My hon. Friend the Member for Mitcham and Morden (Siobhain McDonagh) set out perfectly well both the historical context and the ongoing challenges in the country. I am afraid that it is with a sense of déjà vu that I participate in this afternoon’s debate, because we have been here so many times before, discussing exactly the same issues—the appalling atrocities committed during the civil war; both the literal scars and the emotional scars that survivors of that conflict continue to feel to this very day; the disappearance of families, still unresolved; and the responsibility that rests on the Government of Sri Lanka to promote truth, justice and reconciliation for all the peoples of Sri Lanka.

It had felt that we had begun to make progress. We had seen, through successive UN Human Rights Council resolutions, not just focus from the international community but the Government of Sri Lanka signing up to commitments before the international community. Those included a commitment for international involvement in the investigation and prosecution of allegations of historical war crimes, and a commitment—made before the eyes of the entire international community—to put a stop to ongoing human rights violations.

But what do we see from the report of the UN High Commissioner for Human Rights, as well as from a wide a range of independent international NGOs? We see a picture, described by the UN, of the last 12 months fundamentally changing the environment for advancing reconciliation, accountability and human rights in Sri Lanka: the erosion of democratic checks and balances in the civic space; threats to reverse the limited—I emphasise that word as I thought the hon. Member for Hendon (Dr Offord) was far too generous in his assessment—gains in recent years; and the risk of the return to policies and practice that gave rise to the grave violations of the past. Indeed, as we heard from my hon. Friend the Member for Mitcham and Morden, not only do we have a Government who have withdrawn from the commitments that Sri Lanka made to the international community, but we have back in power the same cast of characters who were responsible for perpetrating human rights abuses during the civil war, and resistance to any sense that they should be accountable for their historical actions and for ongoing human rights violations.

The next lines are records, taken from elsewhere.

[r2SCAN] Mg2Hg2Se2TeS (Pm): calculated energy gap = 0.4 eV
[LDA] W2MoSi6 (001) surface (No. 71), 14.5 Å thick film: vacuum work function = 4.9 eV
[PBE] InAlN2 (No. 26), neutral vacancy on the N sublattice (site 1 of 2), simulation box of 32 atoms: average outward displacement of the defect's nearest neighbors = 0.019 Å, displacement d_max of the most displaced host atom = 0.251 Å
[PBE+D3(BJ)] TaWS3Se (No. 156), P substitutional on S (site 1 of 3), 16.7% P doping: D(E) averaged from about 0.4 eV below to about 0.4 eV above EF = 0.255 states/eV per atom
[PBE+D3] beta-Si3N4 (P63/m), neutral Si vacancy, 28-atom cell: total magnetization of the cell = 3.998 μ_B, maximum spin magnetic moment on a single atom = 0.999 μ_B
[LDA] Sn3Ge5S4Se4 (No. 6), 2D sheet, 2 monolayers (remark: doubtful): ionisation energy = 5.0 eV
[PBE] SnSi5 (No. 157): calculated largest eigenvalue gap in the neighborhood of the Fermi level = 0.263 eV, calculated highest occupied to lowest unoccupied eigenvalue gap = 0.263 eV
[WC] tetragonal WSi2, biaxially strained by -3.6% in the (001) plane: D(E) averaged from about 0.4 eV below to about 0.4 eV above EF = 0.156 states/eV per atom
[r2SCAN] rock salt CaSe (001) surface, 11.8 Å thick film: ionisation energy = 5.0 eV
[PBEsol] BaSr2Ti3O9 (No. 164): calculated energy gap = 1.9 eV
[PBE] CaMgGe2Si2 (R3m), (11-20) surface, 5.8 Å film (remark: doubtful: it includes the strain energy of another functional's geometry): surface energy γ = 0.8 J m⁻²
[PBE] ZnSe, thin film exposing the (10-10) face, ~10 Å thick, outermost Se replaced by Te: calculated energy gap = 1.2 eV
[r²SCANh] SiC (P3m1), neutral Si vacancy (site 1 of 3), 24-atom cell (remark: doubtful): calculated largest eigenvalue gap in the neighborhood of the Fermi level = 0.796 eV [experimental value: undoped SiC (α, P63mc): band gap = 3.1 eV (300 K)]
[PBE+D3(BJ)] Zn5S2Se2Te (100) surface (No. 119), 8.1 Å thick film: CBM depth below vacuum = 3.8 eV
[TPSS] AlB2-type YB2 (P6/mmm), C substituting for B, 25% C: D(E) averaged from about 0.4 eV below to about 0.4 eV above EF = 0.251 states/eV per atom
[PET-OMat-S+D3(BJ) (machine-learned potential)] In3Ga2P3As2 (No. 8), neutral vacancy on the As sublattice (next to 1 Ga and 3 In), 30-atom simulation cell, with respect to the elemental phases: formation enthalpy = 1.6 eV
[TPSS] TiTaNb2C2 (P3m1), Hf substituting for Ta, 1 in 4: D(E) averaged from about 0.4 eV below to about 0.4 eV above EF = 0.624 states/eV per atom
[PBE] IrCo (11-20) surface (No. 166), 7.8 Å thick film (remark: doubtful: it includes the strain energy of another functional's geometry): surface energy γ = 2.9 J m⁻²
[HSE06] InGaAlAs3 (No. 156): calculated energy gap = 0.7 eV
[PBE] diamond cubic Si (001) surface, H-passivated thin film, t = 21.7 Å: CBM depth below vacuum = 4.0 eV
[PBEsol] CdHg4ZnSe6 (Cm), P substituting for Se (site 4 of 4), 16.7% P: lattice parameter a = 7.307 Å, b = 12.68 Å, lattice parameter c = 7.333 Å, ⟨d⟩ from the doped site to its 4 NNs = 2.421 Å, change in average atomic volume = -3.000 %
[PBEsol] NiCuSe2S2 (No. 10): lowest zone-centre optic mode frequency (negative when imaginary) = 71.18 cm^-1
[HSE06@PBE] In2Al2BAs5 (No. 8): calculated lowest direct bandgap = 1.052 eV
[PBEsol] rhombohedral BaTiO3 (No. 160): lattice parameter a = 5.658 Å, lattice parameter c = 6.956 Å [experimental value: a = 5.657, c = 6.957 Å (diffraction)]
[PBEsol] Li2HCl (No. 166): bulk modulus B = 33 GPa
[PBE] RuMo (R-3m), (11-20) surface, 8.3 Å film: vacuum work function = 4.2 eV
[PBE0@PBE] Ta3N5 (Cmcm), (001) surface, 5.2 Å film: calculated energy gap = 2.5 eV
[PBEsol] Hf4SeS3Te4, sheet (remark: doubtful): vacuum work function = 4.7 eV
[PBEsol] Cd6S5Se (No. 156), Ag substitutional on Cd (site 3 of 6), 4.17% Ag doping (remark: doubtful: the moment doesn't fit the electron count, so bands are partly filled on this k-mesh): total magnetization of the cell = 0.556 μ_B, maximum spin magnetic moment on a single atom = 0.082 μ_B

I ask the Minister: what is going to change, beyond the resolution, the lived experience of people in Sri Lanka, and the Tamil community in Sri Lanka and around the world, who are seeking accountability and justice for historical crimes? As we have heard, it is not just the international community—I agree with the arguments made about the importance of CHOGM and the G7—that can take action; we can take bilateral action to apply Magnitsky sanctions against the rogues and criminals who perpetrated human rights abuses. At this point, after many years of campaigning for justice, my Tamil constituents are looking not just for warm words but for action and leadership, which has been missing from the Foreign Secretary and the Prime Minister.